If Herpen's foot is to the floor, step in Mr Alber Elbaz who, while an ardent advocator of change, also has a good argument for slowing down the system.

"We need to make the system work for us and not be slaves to it," he said to the room of delegates. "Ideas start with intuition and fear, which is the essence of creation. Computers don't have intuition, they are machines – machines with brains, but not hearts. Before I came here I asked my friends – many of whom are architects and artists – how do they start designing? 'With a pencil and paper,' they said. 'Why not a computer?' I asked. 'A computer is too precise,' they replied. 'It never doubts.' We designers don't work with a calculator, we work with dreams and visions."

But, while he is maintaining traditional values of fashion design, Elbaz welcomes the technologies that Herpen is developing, even if they do come with problems of their own.

"We recently used a smart fabric, but it was double the price," he revealed. "The traditional sewing machine totally destroyed it so we had to sew by hand. It took five days to make a piece that would usually take two. But, while the result doesn't always work and the result can be disappointing, it's important to be a part of the conversation and be open to innovation."


Image: Getty

Elbaz's openness to innovation provided a collection of hilarious anecdotes, with the gathered crowd applauding and laughing throughout. From his battle with his iPhone ("If you don’t have a PhD in Engineering or are 16 and a half – it's hard"), to Instagram ("You have to be so photogenic these days, if Instagram was around when I started I wouldn't be where I am!"), to complex lighting systems in hotels, technology is not always his friend.

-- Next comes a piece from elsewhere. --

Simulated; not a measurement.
{"material": "amorphous W₈₀Mo₂₀", "nominal_atomic_percent": {"Mo": 20.0, "W": 80.0}, "how_its_cells_were_made": "The learned potential PET-MAD-S 1.6 cooled 6 melts of about 100 atoms (starting temperature 2900 to 3300 K) at 25 to 230 K/ps, with its pressure corrected to DFT's, to 45% of their starting temperature, and then to 300 K in a few ps. VASP, in r²SCAN at one k-point, without spin, then relaxed each glass's atoms and volume at 0 K. So fast a quench leaves more disorder than a real glass has, and the composition may really crystallise or unmix.", "cell": "Number 2 of 5. One cell's values scatter about the glass's.", "atoms_in_the_cell": {"Mo": 20, "W": 80}, "structure": {"method": "A learned potential's quench, relaxed in r²SCAN by VASP.", "cubic_cell_side_angstrom": 11.778, "positions_angstrom": {"Mo": [[2.57, 2.27, 10.55], [4.25, 9.36, 8.89], [9.47, 0.35, 11.02], [8.22, 11.19, 8.54], [5.25, 8.64, 6.37], [2.99, 2.09, 6.42], [3.41, 0.33, 3.71], [1.56, 5.21, 1.97], [6.75, 0.74, 10.05], [0.95, 0.49, 11.23], [7.82, 7.24, 6.4], [7.73, 7.23, 10.97], [2.03, 4.04, 8.52], [11.24, 10.07, 11.7], [3.97, 6.4, 7.81], [9.25, 9.29, 9.98], [5.69, 5.73, 5.6], [3.42, 10.69, 6.04], [1.79, 2.72, 3.7], [6.86, 3.36, 4.89]], "W": [[2.25, 8.68, 7.42], [10.39, 5.93, 5.76], [10.17, 7.36, 11.69], [11.09, 4.83, 0.41], [4.27, 4.49, 9.99], [10.86, 6.62, 2.73], [11.73, 5.87, 9.77], [9.67, 11.62, 2.2], [6.61, 5.92, 8.63], [1.06, 0.67, 5.4], [8.38, 5.49, 4.21], [1.56, 10.03, 4.24], [2.47, 7.05, 9.79], [9.37, 8.22, 4.54], [5.76, 1.79, 2.67], [3.1, 7.52, 5.27], [10.37, 2.08, 1.08], [1.83, 4.79, 11.21], [7.88, 9.94, 3.09], [0.34, 1.75, 7.94], [7.07, 8.66, 8.46], [4.31, 3.4, 4.06], [10.79, 1.64, 4.01], [0.44, 10.52, 7.01], [5.22, 7.28, 10.27], [8.4, 9.7, 0.58], [5.14, 10.97, 1.35], [10.55, 10.67, 4.57], [2.14, 10.34, 1.32], [5.92, 8.01, 1.24], [7.33, 1.64, 7.15], [7.7, 10.2, 5.92], [10.83, 4.13, 3.25], [1.08, 2.75, 1.14], [4.06, 6.16, 3.31], [8.28, 2.83, 11.49], [1.06, 5.75, 4.41], [3.95, 11.51, 10.73], [9.49, 3.06, 5.66], [3.72, 8.87, 11.72], [5.1, 3.78, 7.15], [9.9, 0.42, 6.55], [9.75, 9.31, 7.16], [2.43, 0.07, 8.29], [9.03, 4.86, 10.06], [6.29, 5.08, 2.55], [4.56, 1.76, 8.78], [8.34, 7.46, 2.09], [6.3, 4.96, 11.57], [4.1, 9.08, 3.11], [0.19, 8.15, 5.45], [9.49, 6.83, 8.5], [3.17, 1.13, 1.31], [11.67, 8.47, 8.94], [11.02, 11.38, 9.14], [5.7, 10.75, 4.28], [6.32, 9.93, 10.65], [5.38, 2.18, 11.64], [10.8, 4.27, 7.9], [2.98, 4.76, 5.81], [0.6, 0.22, 2.45], [8.02, 0.7, 4.41], [1.75, 9.92, 10.06], [3.81, 3.76, 1.26], [0.45, 3.52, 5.84], [1.75, 7.8, 2.73], [8.08, 4.51, 7.16], [8.37, 2.77, 2.83], [9.28, 2.12, 8.73], [11.35, 2.9, 10.27], [5.31, 1.25, 5.58], [7.46, 0.65, 1.09], [11.19, 9.2, 2.39], [0.99, 7.67, 0.18], [3.8, 6.34, 0.68], [6.76, 3.32, 9.34], [6.45, 7.81, 4.14], [8.65, 5.01, 1.27], [5.49, 11.25, 7.65], [1.06, 6.16, 7.24]]}}, "density": {"method": "The volume that VASP's r²SCAN gave after the learned potential's quench.", "known_error": "Against 31 measured amorphous metals it was 3% high on average, and its root-mean-square error in a change was 9%.", "g_per_cm3": 16.9}, "resistivity": {"method": "Calculated by the Kubo–Greenwood formula, in r²SCAN without spin, by our plane-wave PAW DFT code, at 500 eV on a shifted 3×3×3 mesh. The formula's delta function is broadened to a half-width of 0.1 eV at 1/e of its height. The conductivity is averaged over the axes. The structure is VASP's relaxed one, with no thermal motion, so the temperature enters only by the Fermi function. Spin–orbit coupling, localisation beyond the cell, and a real sample's impurities, voids and surfaces are left out.", "known_error": "It narrowly missed our bar on 93 measured amorphous metals with under 40% of Mn, Fe and Co. It was about 10% low on average, and the root-mean-square error of the logarithm was 26% (32% among films), against 53% for one constant. By a split made afterwards, the 71 that are based on transition metals give 21% against 28%, with 83% of clearly different pairs in the right order, where our bar is 85%. All ten that measure over 300 µΩ cm came out at 0.4 to 0.7 of that. Only one of the 93 held nitrogen, and none was a boride or phosphide of an early transition metal.", "cautions": ["Some of these results are doubtful; see the notes after them."], "at_300_k_microohm_cm": 128.0, "at_other_broadenings_microohm_cm": {"0.05 eV": 131.0, "0.2 eV": 121.0, "0.4 eV": 116.0}, "notes_on_the_results": {"cautions": ["In this cell, Bragg reflections are stronger than in most of our glasses, and such partial order can lower the resistivity.", "In this cell, the program found no broadening at which the conductivity is level at 300 K.", "Among the checked alloys that were calculated at 100 to 200 µΩ cm, one constant did as well as this method (22%), so a small difference from another such alloy may not be real."]}}, "density_of_states": {"method": "Our sums over the same levels, in r²SCAN without spin, by our plane-wave PAW DFT code, each broadened by exp(−x²/s²) with s = 0.15 eV, and counting both spins.", "known_error": "It wasn't checked against measurements. A measured Sommerfeld coefficient is larger than the bare one, by the electrons' coupling to vibrations and spins.", "at_the_fermi_level_per_ev_and_atom": 0.69}, "run_times": ["r²SCAN ground state and Kubo–Greenwood sums in our DFT code (100 atoms): 378 s on 16 vCPUs (AMD EPYC)."]}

"I was on a plane travelling to Paris recently and the stewardess asked me if I'd like to sit in a 'smart chair', saying, 'You can navigate the seat',"he recalled, smiling. "I told the lady, 'I'm not a navigator, I'm just a fashion designer – let the pilot fly us safely to Paris and let me read a book with my feet up. Is that too much to ask from a smart chair?' But then I stopped before I ruined my reputation."


Image: Getty

Despite the warm humour, Elbaz's words of wisdom were profound when it came to looking to the future.

"We in fashion envy the world of tech because it's the industry of change today. In fashion we produce eight or more collections a year, but it's just changing clothes. The system remains the same. We should not be afraid of change – we should look to the future with no fear. We can combine yesterday and tomorrow. You can create a product that is a strong product and a smart product. We can make it smart, but less intellectual, less cold, more friendly."

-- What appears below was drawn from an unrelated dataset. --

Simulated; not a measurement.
{"series": "Adsorption of NH3 on layered materials, beyond DFT", "what_changes": "the material", "about": "These values are gathered from the members' own records, and the series may have further members that aren't given here. A pair of members is compared in the methods that have both. The methods disagree on it if two put it in opposite orders, each by more than any stated margin, and it's otherwise too close to tell if one is within that margin. Signs are counted likewise. A percentage is null where the mean size is within the margin. Agreement between methods doesn't show that they're right.", "quantities": [{"quantity": "adsorption energy, in eV", "methods_and_checks": ["Plane-wave PAW DFT, with one adsorbate in a periodic slab's cell. A learned potential proposed the poses, r²SCAN+rVV10 relaxed the best, and the other functionals took its lowest structure, which they relaxed again on metals and left as it was elsewhere, so another form may be lower in them. Each value is for the lowest structure found in which the adsorbate stays whole, counted from the clean slab and the free adsorbate, and is negative for binding. A member that reacted in every start has no such value, and is missing. Reactions weren't searched for and no barrier was calculated, so a member with no remark on a lower product may be only metastable too. Members can also differ in their cell, as each one's coverage shows, and unlike surfaces in their slab's thickness and in how fully they're ended. The methods beyond DFT are single points on r²SCAN+rVV10's structures. The RPA takes the whole slab and PBEsol's orbitals, and rSE adds renormalised single excitations. A CCSD(T)-corrected value is RPA+rSE's on the slab, or failing that r²SCAN+rVV10's, plus CCSD(T)'s difference from it on a capped cluster."], "members": [{"member": "a free sheet of graphene", "note": "0.8 per nm²; no bond to the surface; in RPA its class passed our check against measurements", "RPA": -0.11, "r²SCAN+rVV10": -0.14, "rev-vdW-DF2": -0.13, "RPBE-D3": -0.14}, {"member": "graphite(0001)", "note": "0.8 per nm²; no bond to the surface; in RPA its class passed our check against measurements", "RPA": -0.09, "r²SCAN+rVV10": -0.15, "rev-vdW-DF2": -0.13, "RPBE-D3": -0.15}, {"member": "a free monolayer of h-BN", "note": "0.7 per nm²; no bond to the surface; in r²SCAN+rVV10 its class is unchecked against measurements; in CCSD(T) its class is unchecked against measurements", "CCSD(T)-corrected": -0.12, "RPA+rSE": -0.13, "RPA": -0.1, "r²SCAN+rVV10": -0.15, "rev-vdW-DF2": -0.13, "RPBE-D3": -0.13, "HSE06-D3": -0.13, "ωB97M-V": -0.15}, {"member": "a free monolayer of MoS₂", "note": "0.7 per nm²; no bond to the surface; in r²SCAN+rVV10 its class is unchecked against measurements; in RPA+rSE its class is unchecked against measurements; a value beyond DFT has a doubt", "RPA+rSE": -0.18, "RPA": -0.09, "r²SCAN+rVV10": -0.17, "rev-vdW-DF2": -0.17, "RPBE-D3": -0.15, "HSE06-D3": -0.19, "ωB97M-V": -0.18}, {"member": "a free monolayer of WS₂", "note": "0.7 per nm²; no bond to the surface; in r²SCAN+rVV10 its class is unchecked against measurements; in RPA+rSE its class is unchecked against measurements", "RPA+rSE": -0.17, "RPA": -0.1, "r²SCAN+rVV10": -0.16, "rev-vdW-DF2": -0.16, "RPBE-D3": -0.15, "HSE06-D3": -0.19, "ωB97M-V": -0.17}, {"member": "a free monolayer of WSe₂", "note": "0.7 per nm²; no bond to the surface; in r²SCAN+rVV10 its class is unchecked against measurements; in RPA+rSE its class is unchecked against measurements", "RPA+rSE": -0.16, "RPA": -0.1, "r²SCAN+rVV10": -0.16, "rev-vdW-DF2": -0.15, "RPBE-D3": -0.15, "HSE06-D3": -0.2, "ωB97M-V": -0.18}], "agreement": {"margin": 0.05, "all methods": {"on_each_member's_sign": {"agree": 6, "disagree": 0}, "on_each_pair's_order": {"agree": 0, "disagree": 0, "too_close_to_tell": 15}}, "r²SCAN+rVV10 against RPA": {"on_each_member's_sign": {"agree": 6, "disagree": 0}, "on_each_pair's_order": {"agree": 0, "disagree": 0, "too_close_to_tell": 15}, "mean_difference": -0.0567, "mean_absolute_difference_as_percent_of_the_mean_size": 57.6, "mean_absolute_difference_in_changes_between_members_as_percent_of_their_mean_size": null}, "rev-vdW-DF2 against RPA": {"on_each_member's_sign": {"agree": 6, "disagree": 0}, "on_each_pair's_order": {"agree": 0, "disagree": 0, "too_close_to_tell": 15}, "mean_difference": -0.0467, "mean_absolute_difference_as_percent_of_the_mean_size": 47.5, "mean_absolute_difference_in_changes_between_members_as_percent_of_their_mean_size": null}, "RPBE-D3 against RPA": {"on_each_member's_sign": {"agree": 6, "disagree": 0}, "on_each_pair's_order": {"agree": 0, "disagree": 0, "too_close_to_tell": 15}, "mean_difference": -0.0467, "mean_absolute_difference_as_percent_of_the_mean_size": 47.5, "mean_absolute_difference_in_changes_between_members_as_percent_of_their_mean_size": null}, "RPA+rSE against RPA": {"on_each_member's_sign": {"agree": 4, "disagree": 0}, "on_each_pair's_order": {"agree": 0, "disagree": 0, "too_close_to_tell": 6}, "mean_difference": -0.0625, "mean_absolute_difference_as_percent_of_the_mean_size": 64.1, "mean_absolute_difference_in_changes_between_members_as_percent_of_their_mean_size": null}, "HSE06-D3 against RPA": {"on_each_member's_sign": {"agree": 4, "disagree": 0}, "on_each_pair's_order": {"agree": 0, "disagree": 0, "too_close_to_tell": 6}, "mean_difference": -0.08, "mean_absolute_difference_as_percent_of_the_mean_size": 82.1, "mean_absolute_difference_in_changes_between_members_as_percent_of_their_mean_size": null}, "ωB97M-V against RPA": {"on_each_member's_sign": {"agree": 4, "disagree": 0}, "on_each_pair's_order": {"agree": 0, "disagree": 0, "too_close_to_tell": 6}, "mean_difference": -0.0725, "mean_absolute_difference_as_percent_of_the_mean_size": 74.4, "mean_absolute_difference_in_changes_between_members_as_percent_of_their_mean_size": null}}}]}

At a recent dinner party, Elbaz noted the difference between his fashion friends and the innovators at Apple that he had met with earlier in the day.

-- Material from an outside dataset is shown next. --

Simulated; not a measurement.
{"formula": "LaRu4Ge6", "space_group": "I-42m", "property": "relaxed structure and formation energy", "method": {"name": "r²SCAN", "program": "dft", "known_error": "On alloys and other crystals with few anions or none in our tests, it missed measured formation enthalpies by 0.05 eV per atom and volumes by 1.5% on average. Its competing phases and elements may have used any of our builds. Put on one zero, their energies agreed within 0.13 meV per atom in nine of ten, but about one magnetic run in fifty ended in another state."}, "notes": ["A learned potential took the relaxation's first steps, and DFT finished it. No distortion of lower symmetry was looked for, except any that an order of spins or orbitals brings, so the crystal may be unstable against one.", "The hull is built from a list of measured and predicted phases of these elements, in the same method. Most of those were relaxed by a learned potential and then loosely by DFT, which in a few left the potential's cell as it was.", "In our tests the cohesive energies of 22 transition metals missed by 0.4 eV per atom on average, and a compound carries its elements' errors in proportion.", "The states at the Fermi level are averaged over about 0.1 eV.", "A label such as Ge1 counts that element's sites, in the structure's order.", "The formation energy is relative to double hcp La, hcp Ru and diamond Ge.", "Our list of phases has no other structure of this formula, so none was compared."], "values": {"formation_energy_eV_per_atom": -0.442, "energy_above_hull_meV_per_atom": 57, "cohesive_energy_eV_per_atom": 5.2, "band_gap_eV": 0.0, "states_at_fermi_level_per_eV_per_atom": 0.47, "unenhanced_sommerfeld_coefficient_mJ_per_K2_per_mol_of_atoms": 1.11, "density_g_per_cm3": 8.32, "volume_Å3_per_atom": 17.76, "magnetic_order": "none", "dimensions_of_bonding": 3, "is_polar": false, "nearest_neighbours_Å": {"Ru–Ge": 2.39, "La–Ru": 3.16}, "neighbours": {"La": "4 Ru at 3.16 Å and 12 Ge (4 at 3.23, 4 at 3.28 and 4 at 3.45 Å)", "Ru": "6 Ge at 2.39 to 2.58 Å, 3 Ru (2 at 2.74 and 1 at 3.16 Å) and 1 La at 3.16 Å", "Ge1": "4 Ru at 2.56 Å, 4 Ge at 2.99 Å and 2 La at 3.28 Å", "Ge2": "4 Ru (1 at 2.39, 2 at 2.52 and 1 at 2.58 Å), 3 Ge (2 at 2.99 and 1 at 3.38 Å) and 2 La at 3.23 and 3.45 Å"}, "lowest_mixture_of_other_formulas": [{"formula": "Ru2Ge3", "space_group": "Pbcn", "share_of_atoms": 0.545, "formation_energy_eV_per_atom": -0.326, "structure_is_from": "the Materials Project"}, {"formula": "LaRu2Ge2", "space_group": "I4/mmm", "share_of_atoms": 0.273, "formation_energy_eV_per_atom": -0.738, "structure_is_from": "the Materials Project"}, {"formula": "LaRuGe3", "space_group": "I4mm", "share_of_atoms": 0.182, "formation_energy_eV_per_atom": -0.658, "structure_is_from": "the Materials Project"}], "energy_above_that_mixture_meV_per_atom": 57}, "structure": {"cell": {"a": 6.555, "c": 9.091}, "sites": [["La", "2a", 0, 0, 0], ["Ru", "8i", 0.1703, 0.1703, 0.4129], ["Ge", "4c", 0, 0.5, 0], ["Ge", "8i", 0.1823, 0.1823, 0.6967]], "relaxed_in": "r²SCAN", "before_relaxation": {"source": "a calculated one from the Open Quantum Materials Database", "space_group": "I-42m", "cell": {"a": 6.596, "c": 9.183}, "sites": [["La", "2a", 0, 0, 0], ["Ru", "8i", 0.172, 0.172, 0.4141], ["Ge", "4c", 0, 0.5, 0], ["Ge", "8i", 0.1809, 0.1809, 0.6982]]}}, "notes_on_the_results": {"notes": ["The relaxed crystal is itself among the listed phases, one built by analogy with a form of LaRu₄Sn₆.", "No lower state came from starting with parallel or opposed spins."]}, "run_times": {"relaxation_and_ground_state": ["The learned potential PET-MAD, first guess at the structure, which DFT may not use (11 atoms): 10 s on 4 vCPUs (Intel Xeon).", "r²SCAN single point, 7 runs (11 atoms): from 14 s (192 k-points, light settings) to 33 s (192 k-points, spin-polarised, light settings) on 4 vCPUs, summing to 2.9 min.", "r²SCAN single point, 4 runs (spin-polarised, light settings): from 12 s to 19 s (both of those: 22 atoms, 96 k-points) on 16 vCPUs, summing to 60 s.", "r²SCAN relaxation (11 atoms, 192 k-points, 6 steps): 13 s on 16 vCPUs (AMD EPYC).", "r²SCAN single point with band energies (11 atoms, 6×6×6 k-mesh, bands at 106 k-points): 20 s on 16 vCPUs (AMD EPYC).", "Together these used 37 vCPU-minutes."]}}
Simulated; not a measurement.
{"formula": "Ba2CuAsP", "space_group": "Pmmn", "property": "optical response and colour of a metal", "method": {"name": "r²SCAN+rVV10", "program": "dft", "known_error": "In our tests on 21 metals, its reflectance near 633 nm missed the measured one by 4 percentage points in the median, but by 19 to 28 in copper, TiN and AuAl₂, and in an earlier test by 38 in VN."}, "notes": ["The spectrum is that of independent particles, without local fields or spin–orbit coupling. The free electrons' damping isn't calculated, but taken as 0.1 eV. The transitions between bands are smeared by 0.1 eV, and their lifetimes, which would smooth peaks and dips, are left out.", "A reflectance is a flat surface's at normal incidence, and the colour is that of its mirror reflection in daylight. They and ε are means over polarisations. The film is free-standing and has that mean ε, and the sunlight is AM1.5G. The sphere is far smaller than the wavelength, and a value for a range is a mean over photon energy. The dip is the lowest clear local minimum from 390 to 750 nm, and its place is only rough.", "r²SCAN+rVV10 puts the filled d bands of Cu too high, so any transitions from them begin too low, in a true metal by some tenths of an eV.", "The lowest plasmon is taken as the first energy at which ε₁ rises through zero with an ε₂ under 2, or under 5 if that zero is sharp. The strongest peak of energy loss can lie far higher."], "structure": {"origin_choice": 2, "cell": {"a": 4.081, "b": 8.784, "c": 7.951}, "sites": [["Ba", "4e", 0.25, 0.0256, 0.2453], ["Cu", "2a", 0.25, 0.25, 0.601], ["As", "2a", 0.25, 0.25, 0.8975], ["P", "2b", 0.25, 0.75, 0.5362]], "relaxed_in": "r²SCAN+rVV10", "starting_structure": "a calculated one from the Alexandria database"}, "values": {"unscreened_plasma_energy_of_free_electrons_eV": 2.31, "least_unscreened_plasma_energy_over_polarisations_eV": 0.98, "polarisation_of_plasmon_and_onset": "along a", "lowest_plasmon_eV": 1.37, "interband_onset_eV": null, "width_of_clear_window_above_plasmon_eV": 0.0, "reflectance_percent": {"450 nm": 30, "550 nm": 33, "633 nm": 30, "650 nm": 30}, "permittivity_at_633_nm": {"ε1": 6.3, "ε2": 6.1}, "dip_in_reflectance": {"wavelength_nm": 700, "reflectance_percent": 30}, "interband_ε2": {"0.5 eV": 9.7, "0.75 eV": 8.9, "1 eV": 4.0, "1.25 eV": 2.0, "1.5 eV": 8.2, "2 eV": 6.0, "3 eV": 5.9, "5 eV": 7.1}, "colour_CIELAB": {"L*": 64, "a*": -6, "b*": 2, "C*": 6}, "sunlight_absorbed_by_an_opaque_piece_percent": 66, "daylight_through_a_10_nm_film_percent": 51, "width_of_hyperbolic_range_eV": 0.39, "absorption_of_a_small_sphere_in_water_um2_per_um3": {"400 to 700 nm": 16, "700 to 1350 nm": 7.5}, "mean_interband_ε2_from_800_to_2500_nm": 5.9}, "ground_state": {"method": "r²SCAN+rVV10", "program": "dft", "energy_above_hull_meV_per_atom": 61, "magnetic_order": "none"}, "notes_on_the_results": {"notes": ["The free electrons' plasma energy is 2.31 eV (3.6 along a, 1.0 along b and 1.4 along c). The plasmon is given for light polarised along a, where the crystal conducts best. With the transitions between bands, the lowest plasmon lies at 1.37 eV, where that polarisation's ε₁ rises through zero and ε₂, with the free electrons' part, is 3.0. With such a loss a zero counts only if its width is under a fifth of its energy, and this one's width is 0.22 eV, which depends on the assumed damping. By axis, the lowest plasmons are: 1.37 eV along a, none under 8 eV (a zero at 0.29 eV is too damped) along b and none under 8 eV (a zero at 0.53 eV is too damped) along c.", "Up to 8 eV, the mean ε₂ of the transitions between bands has local peaks of 8.3 at 1.6 eV, 7.4 at 2.6 eV and 7.7 at 4.5 eV. For light polarised along a, the ε₂ of the transitions between bands is already over 1 at 0.3 eV, the lowest energy that is looked at, so no onset is given. It is over 1 at the plasmon, so no clear window, in which it would stay under 1, opens there.", "At 633 nm, depending on the polarisation, it reflects 33% along a, 29% along b and 28% along c, a contrast of 5 points.", "Between 0.5 and 5 eV, a small sphere of it in water absorbs with its most prominent peak at 1.27 eV, where its cross-section for each volume is 19 μm² per μm³ and ε is −3.3 + 2.4i for the polarisation that absorbs most. By 5 eV that cross-section has risen further, to 46. The sphere's plasmon needs ε₁ near −3.5 and a small ε₂.", "From 0.90 eV to 1.29 eV the crystal is hyperbolic: ε₁ is negative for one polarisation and positive for another, and in both larger in size than ε₂. The loss matters least at 1.12 eV, where ε is −10 + 4.2i along a, 7.9 + 1.3i along b and 12 + 2.2i along c. Its lower end is set by the negative ε₁, and just beyond it ε is −18 + 19i along a. Its upper end is set by the negative ε₁, and just beyond it ε is −2.2 + 2.5i along a."]}, "run_times": {"this_property": ["r²SCAN+rVV10 single point with independent-particle optics (10 atoms, 216 k-points, 108-point k-mesh for the optics, 158 bands, k·p interpolation between the k-points): 1.8 min on 4 vCPUs (AMD EPYC)."]}}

"The fashion industry looked a little tired, a little confused, a little stressed. But the Apple boys looked sexy and beautiful and like they were having fun. I couldn't stop thinking about it and I was sad. How did technology take over the glamour of fashion? But time has made me realise that fashion is an industry but also a family – sometimes dysfunctional but still a family. We can create with simple things, a seamstress, a needle and some thread."

From Lauren's marketing, to Herpen's design development, to Elbaz's loving embrace, this morning's sessions showed how technology is transcending the industry in a multitude of ways.